Becoming a man in 127 steps is the theater show of Scott Turner Schofield, a man who once was a woman. The fact that he comes from the Deep South of United States makes the whole story spicier.
The work of Schofield has very deep autobiographical elements in it. His transgender identity is the source of inspiration and struggle. Theater has become his way of bringing his stories to the public space. The fact that he is one of the few transgender theater makers is already worth to watch his pieces. His aim is to introduce the people another side, one where identities are being tested and confronted to each other daily.
For his latest show Becoming a man in 127 steps Schofield has chosen to involve the public in his stories. It is stories (127) on which this piece of theater is based. These are personal stories, disturbing stories but also hopeful and funny. It is the tragic-comic sphere where Schofiel positions his work. On the stage he takes place in his colorful and simplistic castle with the public around him. The people give him a number and he responds with a story. Is the closeness of the public part of protection or connection? Answering this question remains open for interpretation.

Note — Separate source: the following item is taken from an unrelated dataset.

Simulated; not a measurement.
{"formula": "HgCl2", "space_group": "Pnma", "property": "relaxed structure and ground state", "method": {"name": "PBE", "program": "dft", "in_general": "The crystal is relaxed with density functional theory in a plane-wave PAW code, using PBE, a GGA functional, with spin. DFT starts from a learned potential's guess (PET-MAD or PET-OMat) where that lies near the starting structure, and from the starting structure too where the guess goes far. A few collinear magnetic orders are tried wherever a moment survives, and the relaxation keeps the starting symmetry unless such an order lowers it. All this is at 0 K, for perfectly ordered crystals, without zero-point energy, spin–orbit coupling, a Hubbard U or long-range dispersion forces."}, "caution": "Some of these results are doubtful; see the notes after them.", "values": {"volume_Å3_per_atom": 34.04, "density_g_per_cm3": 4.41, "formation_energy_eV_per_atom": -0.663, "band_gap_eV": 3.01, "least_direct_gap_eV": 3.01, "magnetic_order": "none"}, "structure": {"cell": {"a": 14.221, "b": 6.783, "c": 4.234}, "sites": [["Hg", "4c", 0.1559, 0.25, 0.0615], ["Cl", "4c", 0.2859, 0.25, 0.3924], ["Cl", "4c", 0.5316, 0.25, 0.7864]], "relaxed_in": "PBE", "starting_structure": "a measured one from the Crystallography Open Database", "before_relaxation": {"space_group": "Pnma", "cell": {"a": 12.735, "b": 5.963, "c": 4.325}, "sites": [["Hg", "4c", 0.126, 0.25, 0.05], ["Cl", "4c", 0.255, 0.25, 0.406], ["Cl", "4c", 0.496, 0.25, 0.806]]}}, "measured": ["Measured at an unlisted temperature: a = 12.735 Å, b = 5.963 Å and c = 4.325 Å (Wyckoff, Crystal Structures, volume 1, 1963; COD 9009212). The relaxed volume is 24.4% larger. In the measured cell, the relaxed fractional coordinates put the farthest atom 0.46 Å from its measured place. One Hg atom's 2 nearest Cl in the measured crystal lie at a mean of 2.26 Å, and in the relaxed one the same atoms lie at a mean of 2.31 Å. Either the calculation or the measurement may be at fault, since published coordinates are often much less sure than the cell."], "notes_on_the_results": {"notes": ["Relaxed HgCl₂: space group Pnma, 12 atoms in the primitive cell, 34.04 Å³ per atom, 4.41 g/cm³", "Neighbours: Hg has 2 Cl at 2.30 and 2.32 Å (177° apart) [1 more Cl at 3.28 Å]. Cl1 has 1 Hg at 2.32 Å. Cl2 has 1 Hg at 2.30 Å.", "The strongest bonds, judged by their lengths, form separate HgCl₂ groups, and the shortest contact between those is Hg–Cl at 3.28 Å.", "DFT ends in this structure both from the starting structure and from a learned potential's guess.", "Formation energy: −0.663 eV per atom, from bcc Hg (space group Im-3m; PBE puts this form 12 meV per atom lower than α-Hg) and Cl₂ molecules.", "Magnetism: no moments survive from a start with parallel spins.", "Band gap (PBE): 3.01 eV, direct, at Γ."], "on_the_method": {"caveats": ["Its layers, chains or molecules are all but unbound in this functional, so its volume probably depends on where the relaxation stopped."]}}, "run_times": {"this_calculation": ["PBE single point, 2 runs (12 atoms, spin-polarised): 16 s (36 k-points) and 17 s (24 k-points) on 4 vCPUs (AMD EPYC).", "PBE relaxation, 5 runs (12 atoms): from 7 s (18 k-points, 2 steps) to 3.6 min (24 k-points, 21 steps) on 4 vCPUs, summing to 5.8 min.", "PBE relaxation (12 atoms, 96 k-points, 2 steps): 5 s on 16 vCPUs (AMD EPYC).", "PBE single point with band energies, 2 runs (12 atoms, 24 k-points): 8 s (bands at 4 k-points) and 20 s (bands at 48 k-points) on 4 vCPUs (Intel Xeon).", "Together these used 29 vCPU-minutes."]}}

This show is a decent one, in the sense it is theater with stories which the public cannot get to know easily. Schofield claims (and with him many from the public) that what makes his stories particular is his openness and sincere way to speak about these autobiographical fragments of his life. However, this can be questioned. The discussion after the theater with public turned to be interesting in order to see how far did this openness get as going naked on the stage doesn’t directly entail sincerity. When asked by a rather young girl what was he like when he was a child, Schofield couldn’t really answer this simple question. In fact he didn’t get further than: ‘I liked Nirvana’. Also some other crucial questions were avoided. One could say afterwards that Schofield isn’t that open as he claims, partly I would agree with this. But I believe that there is a lot of confusion and uncertainty in his identity. That can be felt also in his play. Yet Becoming a man in 127 steps remains a fair introduction of a subject which we can’t ignore any longer.